China's factory activity ticked marginally upward in August, official data showed Friday, beating forecasts as analysts expected the trade war with the US to weigh more heavily on manufacturing.
The Purchasing Managers' Index (PMI), a key gauge of factory conditions, came in at 51.3 for the month, up from 51.2 in July, the National Bureau of Statistics (NBS) said.
The number beat the 51.0 reading tipped in a Bloomberg News survey of economists, and indicates a strengthening of activity.
It held comfortably above the 50-point mark that separates expansion from contraction.
"Production continued to expand, and market demand was stable overall," said NBS analyst Zhao Qinghe in a statement, noting that high-tech manufacturing remains a bright spot, significantly outpacing the overall environment.
"Due to factors such as heating up international trade frictions and an uncertainty external environment, the import and export boom has tapered off," Zhao said.
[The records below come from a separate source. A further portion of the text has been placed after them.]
Values estimated by a neural network (not calculations):

Q: What does ML-r2SCAN+rVV10 with HSE06 band edges give for a Pd(001)/GaN(11−20) stack?
A: The electron barrier is 1.63 eV.

Task: estimate the ML-r2SCAN+U result for MnY4O8 (Pc) (remark: without LO-TO splitting).
Answer: top optical phonon 694 cm-1

Task: estimate the ML-r2SCAN meta-GGA result for W5Si3B (P63/mcm).
Answer: bulk modulus 280 GPa

Q: What does ML-r2SCAN meta-GGA give for BaSr2Sc6S12 (P-3)?
A: The hole mass is 0.90 m_e.

Task: estimate the ML-r2SCAN+U result for RbTcF4 (P21/c).
Answer: predicted band gap 1.66 eV

Q: What does ML-HSE06 hybrid DFT give for Ce2BiCoO6 (P21/c)?
A: The electronic permittivity is 5.52.

Q: What does ML-HSE06 hybrid DFT give for a-(La2O3)0.278(SiO2)0.496(Ta2O5)0.226 (remark: a learned potential made the glass)?
A: The predicted gap with tail states is 5.28 eV.

Task: estimate the ML-r2SCAN+rVV10 result for the Sb(01-12)/ML WSe2 contact.
Answer: unrelaxed work of separation 0.35 J/m²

Q: What does ML-DFT (r2SCAN) give for Ba3Ca21Sn8Te32 (Pm-3m)?
A: The bulk elastic modulus is 38.0 GPa.

Q: What does ML-DFT (r2SCAN) give for a (010) slab of HfTiYC₃ (hafnium titanium yttrium carbide) (Imm2)?
A: The H adsorption energy (r2SCAN) is -1.48 eV.

Q: What does ML-DFT (r2SCAN) give for Ba3SrRh2Pa2O12 (P42/mcm)?
A: The static relative permittivity is 22.3.

Task: estimate the ML-hybrid DFT (HSE06) result for silicon incorporated on the phosphorus sublattice (Si_P) in Ga₇AlP₈ (gallium aluminum phosphide) (F4̄3m) (remark: further charges may be stable).
Answer: ε(+1/0) − Ev 0.07 eV

Q: What does ML-hybrid DFT (HSE06) give for LiGaSeS (P2₁/c)?
A: The electronic contribution to the dielectric constant is 4.65.

Task: estimate the ML-DFT (r2SCAN) result for ScIr3B2 (Imma).
Answer: plasma frequency ωp 3.74 eV

Q: What does ML-hybrid DFT (HSE06) give for Lu₂Te₄O₁₁ (C2/c)?
A: The predicted band-gap energy is 4.64 eV.

Q: What does ML-DFT (r2SCAN) give for a ScRu/silicon(111) stack, with interfacial Te?
A: The interface energy per unit area is -0.49 J/m2.

Q: What does ML-r²SCAN+rVV10 give for a-K₇₂Ga₁₀H₁₈ (at.%, ρ = 2.000 g/cm³) (remark: a learned potential made the glass)?
A: The Young modulus is 18.9 GPa.

Q: What does ML-DFT (r2SCAN) give for the (011) surface of La2CuScS5 (Pnma) (from the bulk band edges)?
A: The ionisation energy is 5.10 eV.

Q: What does ML-r²SCAN with hybrid band edges give for a-Sr₀.₇Sc₀.₃O₀.₉₉N₀.₁₁ in contact with silicon (remark: a learned potential made the glass; this method failed a lab check)?
A: The conduction band offset (Sr₀.₇Sc₀.₃O₀.₉₉N₀.₁₁ minus Si) is 0.99 eV.

Q: What does ML-r²SCAN+rVV10 give for Ga₇As₃O₁₈ (P2/m)?
A: The bulk elastic modulus is 197 GPa.

Q: What does ML-DFT (r2SCAN) give for a (001) slab of Cr₂MnAl intermetallic (Immm)?
A: The specific surface energy is 1.98 J/m2.

Task: estimate the ML-DFT (r2SCAN) result for the (101) surface of BaLaGaO4 (P212121).
Answer: specific surface energy 1.03 J/m2

Task: estimate the ML-r²SCAN on a learned potential's paths result for silver vacancy diffusion in La₄Pr₂Ti₆Ag₆Ge₃O₃₀ (P2₁/c) (ion charge: 1, path: the easiest).
Answer: barrier height for migration 0.79 eV

Q: What does ML-r²SCAN+rVV10 give for CsKGa₂Br₈ (cesium potassium gallium bromide) (R3̄)?
A: The hole effective mass is 8.2 m0.

Task: estimate the ML-r²SCAN, averaged at 300 K, over all directions result for K2NiF4-type Ba₂ZrS₄.
Answer: average effective mass of holes 1.08 m0

Q: What does ML-DFT (r2SCAN) give for a (010) slab of KAlS₂ (potassium aluminum sulfide) (C2/c)?
A: The r²SCAN adsorption energy of HCOO is 0.05 eV.

Task: estimate the ML-DFT (r2SCAN) result for Sr₂MnAu₄Ge₃ (strontium manganese gold germanide) (P4̄m2).
Answer: plasma frequency ωp 3.61 eV

Q: What does ML-r²SCAN+rVV10 give for Pd(111) on LaGaO3(100) (orthorhombic perovskite structure) (remark: this method failed a lab check)?
A: The separation work is 1.42 J/m2.

Q: What does ML-DFT (r2SCAN) give for Y₂Pt₆AlGe (yttrium platinum aluminum germanide) (C2/m)?
A: The plasma frequency ωp is 3.52 eV.

Task: estimate the ML-DFT (r2SCAN) result for Mg₂GaPd₄Pt intermetallic (Fm3̄m).
Answer: ρ(300 K) 8.0 μΩ cm

Q: What does ML-r²SCAN+rVV10 give for a ruthenium(101̄0) contact to bismuth oxychloride monolayer?
A: The rigid work of separation is 0.71 J/m2.

Q: What does ML-DFT (r2SCAN) give for Bi₁₆O₂₅ (bismuth oxide) (P1) (remark: without LO-TO splitting)?
A: The highest optical phonon frequency at Γ is 685 cm-1.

The data should calm some nerves around China's economic woes, said Stephen Innes, head of Asia-Pacific trading at OANDA.
"With that said, I don't feel any more positive about China than I did this morning," said Innes, adding he would be looking at other economic indicators to be released in coming weeks.
Facing a deteriorating trade relationship with the US and flagging economic momentum, Beijing last month signalled it would shift to a looser fiscal policy by unveiling a series of support measures and stepped up issuance of local government special bonds to push infrastructure spending.
But policymakers have been adamant they will not resort to a full scale stimulus to combat flagging growth.